A team of Harvard astronomers led by Li Zeng has recently showed that extrasolar planets which are between 2 to 4 times larger than Earth might have a large water percentage on their surface. These findings were shared during the Goldschmidt 2018 conference in Boston, Massachusets which took place on the 17th of August.
It was in 1992 that exoplanets were found orbiting around other stars. Since then, there was an increased interest in finding out what these planets were made of and whether they were able of sustaining life or not.
The Kepler Space Telescope from NASA teamed up with ESA’s Gaia satellite to provide new data to be analyzed. It seems that there are a lot of extrasolar planets which contain more than 50% water. This is incredible when we compare it to our Earth, which has only 0.02% water (when we consider its weight).

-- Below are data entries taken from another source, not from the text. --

Computed values

compound	space group	system	theory	remark	result	experimental value
Cu3Sc	I4/mmm	-	HSE06	-	density of electronic states g(E) within roughly 0.2 eV on either side of the Fermi level 0.319 states/eV per atom; average band velocity magnitude at EF 6.723 10⁵ m/s	-
LaAlPAs	Cm	-	GW (G0W0 from r2SCAN)	-	computed bandgap energy 0.52 eV	-
V3MoCu4Al4	I4mm	-	PET-MAD-S 1.6 (machine-learned potential)	-	volume per atom 13.4 Å3/atom	-
IrRh2Al3	Cmmm	-	vdW-DF3-opt2	-	heat of formation -1.03 eV/atom	-
ZnPd2In	P4/mmm	-	SevenNet-0 (machine-learned potential)	-	Hill shear modulus 19.74 GPa; Young's modulus (Voigt–Reuss–Hill average) 56.22 GPa; isotropic Poisson ratio (VRH) 0.424; longitudinal wave speed cL in a polycrystal 3.865 km s⁻¹; transverse elastic wave velocity in the polycrystal 1.405 km s⁻¹; Debye characteristic temperature from elastic data 187.3 K	-
Ba2Ca2As2O	I4/mmm	-	PBEsol	-	minimum optical phonon frequency ω_min at the Γ point (imaginary modes negative) 67.34 cm-1	-
AgCoP	F-43m	-	HSE06	without LO-TO splitting	top zone-centre optical mode 237 cm-1	-
Sc3TiBi2P2	P3m1	-	PBEsol	-	volume per atom 20.7 Å3/atom	-
CaIr2SiGe	I4mm	-	SevenNet-l3i5 (machine-learned potential)	-	heat of formation -0.81 eV/atom	-
MoSSe	P21/m	on the lattice of ZrSSe	rVV10	-	density of electronic states g(E) within roughly 0.2 eV on either side of the Fermi level 0.754 states/eV per atom	-
InGa2AlAs4	Amm2	-	PBEsol	-	computed Eg^dir 0.324 eV	-
CdPSeS2	C2/m	-	rVV10	without LO-TO splitting	top zone-centre optical mode 522 cm-1	-
Sc2ZrGa	P4/mmm	-	HSE06	-	compression modulus 81 GPa	-
AuPd	Pmmn	-	r2SCAN	-	theoretical density 15.51 g/cm^3; average nearest-neighbour interatomic distance 2.779 Å; cell parameter a 2.865 Å; lattice parameter b 4.008 Å; c-axis length 5.659 Å; avg. NN distance at the Pd site (11 neighbors) 2.831 Å	-
Pb5GeTe6	C2/m	-	HSE06	-	computed bandgap energy 1.11 eV	-
TaNb5	Cmmm	-	PET-OMat-S (machine-learned potential)	-	minimum optical phonon frequency ω_min at the Γ point (imaginary modes negative) 108.0 cm-1	-
ScAgSSe	R3m	-	LAK	-	heat of formation -1.38 eV/atom	-
Mn2CuMoO6	R3	-	MACE-MPA-0 (machine-learned potential)	without LO-TO splitting	top zone-centre optical mode 689 cm-1	-
YMn2Zn	R3m	-	PBEsol	-	density of electronic states g(E) within roughly 0.2 eV on either side of the Fermi level 0.816 states/eV per atom; average band velocity magnitude at EF 2.462 10⁵ m/s	-
Au2AgZn	P4/mmm	under 4 GPa	PBEsol	without LO-TO splitting	top zone-centre optical mode 191 cm-1	-
MgCd2Zn2Se5	R3m	-	r2SCAN0	-	computed Eg^dir 2.942 eV	-
CaAsN	P21/m	-	r2SCAN	-	heat of formation -0.82 eV/atom	-
SrCuO2	Cmcm	-	vdW-DF-cx	-	computed bandgap energy 0.00 eV	optical gap 1.42 eV (roughly, for light polarised along the Cu–O chains, at 300 K, by optical absorption and photoreflectance, on a single crystal)
YNi2Si2	I4/mmm	-2% biaxial strain in the (110) plane	PBEsol	-	minimum optical phonon frequency ω_min at the Γ point (imaginary modes negative) 117.6 cm-1	-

Dr Zeng stated how surprising it was to find out that such water-worlds exist and in such a big number too. So far, 4000 confirmed or candidate exoplanets were discovered. Many of them fall into one of two categories. Both are compared to Earth: the first one includes a planetary radius 1.5 bigger than the Earths, while for the second one a 2.5 degree of comparison was used.
This team of scientists concluded that the first category consists of mostly rocky planets while the second one is filled with water-worlds. While water is definitely there, don’t expect it to be as it is present here, on our planet. That’s because the temperature on these planets varies between 200 to 500 degrees Celsius.
This means that water is mostly present in its gaseous state, only a thin liquid layer being present on their surface. Deeper into the planet we would find high-pressure ice formations before we come across the planet’s core.